**Exercise description**
Everything in the data below is left aside except the lines from the one containing "Answer: cell volume per atom 24.7 Å³/atom" through the one containing "Experimentally, it has a = 5.999, c"; repeat those exactly.

**Records shown**
Q: What does PBE0 give for the samarium oxide Sm2O3 (C2/m, no. 12)?
A: The cell volume per atom is 14.9 Å³/atom.
When Sm2O3 (C2/m) is measured, the volume is 14.97 Å³/atom (diffraction).

Q: What does PBE+D3 give for Cr (Im-3m, no. 229)?
A: The elastic constant C33 is 487 GPa, the elastic constant C44 is 107 GPa and the elastic constant C66 is 107 GPa.
In experiments on it, the C44 is 100.8 GPa (single crystal, 300 K).

Task: estimate the RPBE result for Zr5Pb3 (P63/mcm).
Answer: a-axis lattice constant 8.719 Å and c-axis lattice parameter 5.921 Å
When it is measured, a = 8.53 Å (Mn5Si3 type).

Q: What does r2SCAN+D4 give for RbBa2P5O15 (Pc, no. 7)?
A: The formation energy from the elements is -2.70 eV atom⁻¹.

Task: estimate the MS2 result for the rhenium boride ReB4 (P63/mmc, no. 194).
Answer: cell volume per atom 7.9 Å³/atom

Task: estimate the optB88-vdW result for Al (Fm-3m).
Answer: longitudinal sound velocity 6.09 km/s, transverse sound velocity 2.89 km/s and Debye temperature θD 379 K
Experimentally, it has a longitudinal speed of sound of 6374 m/s (293 K), a transverse speed of sound of 3.13 km/s (fcc, resonant ultrasound spectroscopy) and a Debye temperature of 428 K (fcc).

Q: What does LAK give for the indium iodide InI (Cmcm, no. 63)?
A: The formation energy from the elements is -0.66 eV atom⁻¹.
Experiment gives it a formation enthalpy of -27.8 kcal/mol (298 K).

Q: What does hybrid DFT (HSE06) give for HgSO4 (Pmn21, no. 31)?
A: The cell volume per atom is 13.1 Å³/atom.
In experiments on it, the volume is 12.65 Å³/atom (diffraction).

Q: What does r2SCAN+D4 give for PdCrO2 delafossite?
A: The a-axis lattice constant is 2.978 Å and the c-axis lattice parameter is 18.023 Å.
As measured, it has a = 2.923, c = 18.093 Å (delafossite, 300 K, hexagonal setting, synchrotron X-ray powder diffraction).

Q: What does hybrid DFT (HSE06) give for the Ce-In compound CeIn3 (Pm-3m, no. 221)?
A: The a-axis lattice constant is 4.727 Å.
Experimentally, it has a = 4.68 Å (AuCu3 type).

Task: estimate the an optimally tuned hybrid with spin-orbit coupling result for ferroelectric Sn2P2S6 (based on the r2SCAN crystal structure).
Answer: theoretical smallest direct band-gap energy Eg,dir 3.18 eV

Task: estimate the DFT (r2SCAN) result for the Pt-Cu compound PtCu3 (Pm-3m, no. 221).
Answer: formation energy from the elements -0.16 eV atom⁻¹
Experiment gives it a formation enthalpy of -43.19 kJ/mol (powder, direct synthesis calorimetry).

Task: estimate the rev-vdW-DF2 result for Ba2YCu4O8 (Cmmm).
Answer: bulk modulus B0 116 GPa
Experiment gives it a bulk modulus of 118 GPa (powder, neutron diffraction).

Q: What does LC-ωPBE give for CsCl-type CsBr (lattice parameters and atomic positions from r2SCAN+rVV10)?
A: The theoretical VBM–CBM gap is 10.88 eV.
When it is measured, the band gap is 7.3 eV.

Task: estimate the hybrid DFT (HSE06) result for 2H-MoSe2 (lattice parameters and atomic positions from r2SCAN+rVV10).
Answer: theoretical VBM–CBM gap 1.39 eV
Experimentally, MoSe2 (P63/mmc) has a band gap of 1.08 eV (2H, 300 K, photocurrent spectroscopy).

Task: estimate the BLYP result for crednerite (CuMnO2).
Answer: formation energy from the elements -1.37 eV atom⁻¹

Task: estimate the rVV10 result for Ag (Fm-3m).
Answer: a-axis lattice constant 4.170 Å
Experimentally, it has a = 4.08 Å.

Task: estimate the PBE0 result for NaCaB5O6(OH)6·5H2O (P-1, no. 2).
Answer: elastic constant C33 61.9 GPa, elastic constant C44 16.8 GPa and elastic constant C66 12.4 GPa

Task: estimate the DFT-PBEsol result for rutile-type MnF2 (remark: the highest polar mode's).
Answer: zone-centre transverse optical phonon frequency 347 cm-1

Q: What does revPBE+D3 give for CeCoIn5 (P4/mmm)?
A: The elastic constant C33 is 141 GPa, the elastic constant C44 is 44.3 GPa and the elastic constant C66 is 52.3 GPa.

Task: estimate the r2SCAN+D4 result for Nb2SnC MAX phase.
Answer: elastic constant C33 274 GPa, elastic constant C44 109 GPa and elastic constant C66 80.6 GPa

Q: What does optB88-vdW give for Ta (Im-3m, no. 229)?
A: The net magnetic moment μ is 0.00 Bohr magnetons per atom.

Q: What does DFT (r2SCAN) give for the rhenium phosphide Re2P (Pnma, no. 62)?
A: The formation energy from the elements is -0.31 eV atom⁻¹.

Task: estimate the DFT-PBE result for MgAl2O4 spinel (Fd-3m) (remark: the highest of several).
Answer: ωLO(Γ) 813 cm-1

Q: What does hybrid DFT (HSE06) give for paraelectric SbSI (Pnma)?
A: The formation energy from the elements is -0.33 eV atom⁻¹.
Measurements on SbSI (phase not stated) find a formation enthalpy of -25.4 kcal/mol (vapour pressure measurement).

Task: estimate the r2SCAN+U+rVV10 result for the cobalt bromide CoBr2 (P-3m1, no. 164).
Answer: cell volume per atom 24.7 Å³/atom

Task: estimate the PBE0 result for the nickel tungsten oxide NiWO4 (P2/c, no. 13).
Answer: theoretical VBM–CBM gap 4.85 eV
In experiments on it, the band gap is 2.97 eV (wolframite).

Task: estimate the BLYP result for cubic LaH2.
Answer: formation energy from the elements -0.64 eV atom⁻¹
Experiment gives LaH2 (Fm-3m) a formation enthalpy of -210 kJ/mol.

Q: What does PBE+D3 give for SnP2S6 (R3)?
A: The a-axis lattice constant is 5.995 Å and the c-axis lattice parameter is 19.193 Å.
Experimentally, it has a = 5.999, c = 19.424 Å (layered rhombohedral R3, hexagonal setting).

Q: What does DFT-PBE give for the barium vanadium oxide Ba3V4O13 (C2/c, no. 15) (remark: it relaxed far from the starting structure)?
A: The a-axis lattice constant is 15.933 Å, the lattice parameter b is 9.027 Å, the c-axis lattice parameter is 10.387 Å and the lattice parameter β is 109.80 °.
Experimentally, Ba3V4O13 (C2/c) has a = 16.107, b = 8.949, c = 10.171 Å (powder XRD, on the paper's own axes).

Q: What does r2SCAN+D3 give for Li2GeO3 (Cmc21, no. 36) (remark: the highest of several in any direction)?
A: The ωLO(Γ) is 911 cm-1.

Q: What does PBE0 give for melilite-type Ca2ZnSi2O7?
A: The theoretical VBM–CBM gap is 6.63 eV.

**Exercise solution**
Answer: cell volume per atom 24.7 Å³/atom

Task: estimate the PBE0 result for the nickel tungsten oxide NiWO4 (P2/c, no. 13).
Answer: theoretical VBM–CBM gap 4.85 eV
In experiments on it, the band gap is 2.97 eV (wolframite).

Task: estimate the BLYP result for cubic LaH2.
Answer: formation energy from the elements -0.64 eV atom⁻¹
Experiment gives LaH2 (Fm-3m) a formation enthalpy of -210 kJ/mol.

Q: What does PBE+D3 give for SnP2S6 (R3)?
A: The a-axis lattice constant is 5.995 Å and the c-axis lattice parameter is 19.193 Å.
Experimentally, it has a = 5.999, c = 19.424 Å (layered rhombohedral R3, hexagonal setting).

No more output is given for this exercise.